Our intrepid leaders want restaurateurs to be food police, so what’s next? Moms posting calorie counts in their kitchens?
L.A.’s never-stay-home mayor, Antonio “Mr. Photo-op” Villaraigosa, and the city council have time to ban mylar balloons, the paparazzo, fast food joints in certain parts of town, plastic bags and raise taxes and not spend the money for its dedicated purpose, but they don’t have time to go after the gangs that run the city.
They aren’t the only ones who go after the safe and the frivolous; the state legislature, which could not balance a budget if they had an elephant scale are at it, too.
If State Sen.
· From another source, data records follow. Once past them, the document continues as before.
Crystal record: IrCu2Al (F-43m)

This crystal was modelled from PtCu2Al (F-43m) by replacing Pt by Ir.

r2SCAN: meta-GGA DFT (our DFT code), gave the structure
HSE06: hybrid DFT (our DFT code), relaxed for itself
PBEsol: plane-wave DFT (our DFT code), relaxed for itself
RPA@r2SCAN: random-phase approximation (VASP), at the r2SCAN geometry

Computing times, on virtual CPUs of a shared AMD EPYC server
Method | k-points | One run
r2SCAN (our DFT code) | 11×11×11 | 23 s on 1 CPU
r2SCAN (VASP) | 11×11×11 | not given
PBEsol (our DFT code) | 11×11×11 | 21 s on 1 CPU
r2SCAN+rVV10 (our DFT code) | 11×11×11 | 16 s on 1 CPU
HSE06 (our DFT code) | 9×9×9 | 26 s on 4 CPUs
HSE12s (our DFT code) | 9×9×9 | 31 s on 4 CPUs
RPA@r2SCAN (VASP) | n/a | not given
One run is the wall time to compute the 4-atom cell from scratch, at fixed geometry with those k-points, plus any analysis of its bands, orbitals and charges, which differs between methods. The RPA's time for a cell covers about twenty starts of its program, on the primitive cell and several k-meshes, which count as one run.

A machine-learned potential finds that this structure, once disturbed, distorts and gains at least 17 meV per atom. The RPA's numerical error is about 5 meV per atom in a crystal with a clear gap and 15 in one without, or at times three times that, so it doesn't resolve smaller differences. The Fermi velocity is from interpolated bands, which at times puts it 10 to 20% too low. HSE06 tends to make a metal's bands too wide and its moments too large, so a GGA is often nearer to measurement. The density of states is a broadened average over interpolated bands, and can be 20% or more from the value at the Fermi level itself.

{"space_group": "F-43m (No. 216)", "abc_angstrom": [5.887, 5.887, 5.887], "angles": [90, 90, 90], "sites": [["Al", "4d", 0.25, 0.25, 0.75], ["Cu", "4a", 0, 0, 0], ["Cu", "4c", 0.25, 0.25, 0.25], ["Ir", "4b", 0, 0, 0.5]]}

At 0 K, r2SCAN finds no imaginary vibration at the zone centre, though PBEsol finds almost no stiffness against one strain.

Property | r2SCAN | HSE06 | PBEsol | RPA@r2SCAN
Formation energy (eV/atom) | −0.339 | −0.364 | −0.293 | −0.314
Volume per atom (Å³) | 12.75 | 12.89 | 12.66 | n/a
Density of states at E_F (states/eV per atom) | 0.34 | 0.28 | 0.36 | n/a
Highest phonon at Γ (cm⁻¹) | 313 | 304 | 313 | n/a
Mean Fermi velocity (10⁵ m/s) | 7.5 | 9.2 | 7.2 | n/a

It has no band gap in r2SCAN. It has none in HSE06 or HSE12s either.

Alex Padilla, D-Van Nuys, has his way, he will be the Calorie-in-Chief Policeman, because here he comes again telling us to count calories, but who’s counting?
According to the Los Angeles County Health Department, hardly anyone, especially the denizens of fast-food restaurants, and they want to ram calorie-counting down their throats, and force-feed us unwanted reminders of how fat we’re getting.
The means to their end is beleaguered businessmen who are already stuffed with enough rules and regulations to choke a horse.
Now they want food entrepreneurs to post calorie counts, too. Unfortunately, New York City restaurateurs lost this same food court fight, setting legal precedent.
It doesn’t seem fair to put the bite on only the fast-food places. All restaurant should be included for the scales to be balanced. The California Restaurant Association is sponsoring Assembly Bill 2572 that, in part, would allow nutritional information be printed in brochures, on posters or tray liners instead of on menus and menu boards.
You gotta eat up the tray liner idea. By the time the food’s on the liner, it’s too late to order differently, and according to a report by former mayor Jim Hahn, 65 percent of L.A. residents are functionally illiterate anyway.
A much better idea would be to have cash registers shout out calorie counts as each item is rung up.
L.A.’s wild and crazy Councilwoman Jan Perry, was skewered and turned into hamburger in her bid to limit the number of new fast-food joints that could be built in South L.A.
Like someone who can’t say ‘no’ to a second helping of dessert, Perry isn’t listening to ‘no’ by her constituents, she brought her nonsense motion before the council again after it
sizzled on the back burner for several weeks.
The council passed her ’interfering-with-market-place’ resolution, and banned the building of fast food places for a year.
Sane, sensible and encouraging local businessmen and increasing employment would have been to build a few super markets in the area, of which there are none, and make it convenient to food-shop, so maybe more people who live there would stay home and cook up a few healthful meals.
Perry and Padilla must have done lunch at the Cheese Cake Factory, and gone on sugar high to join forces and have both their measures be put at the top of the we-know-what’s-better-for-you-than-you-do menu at the same time.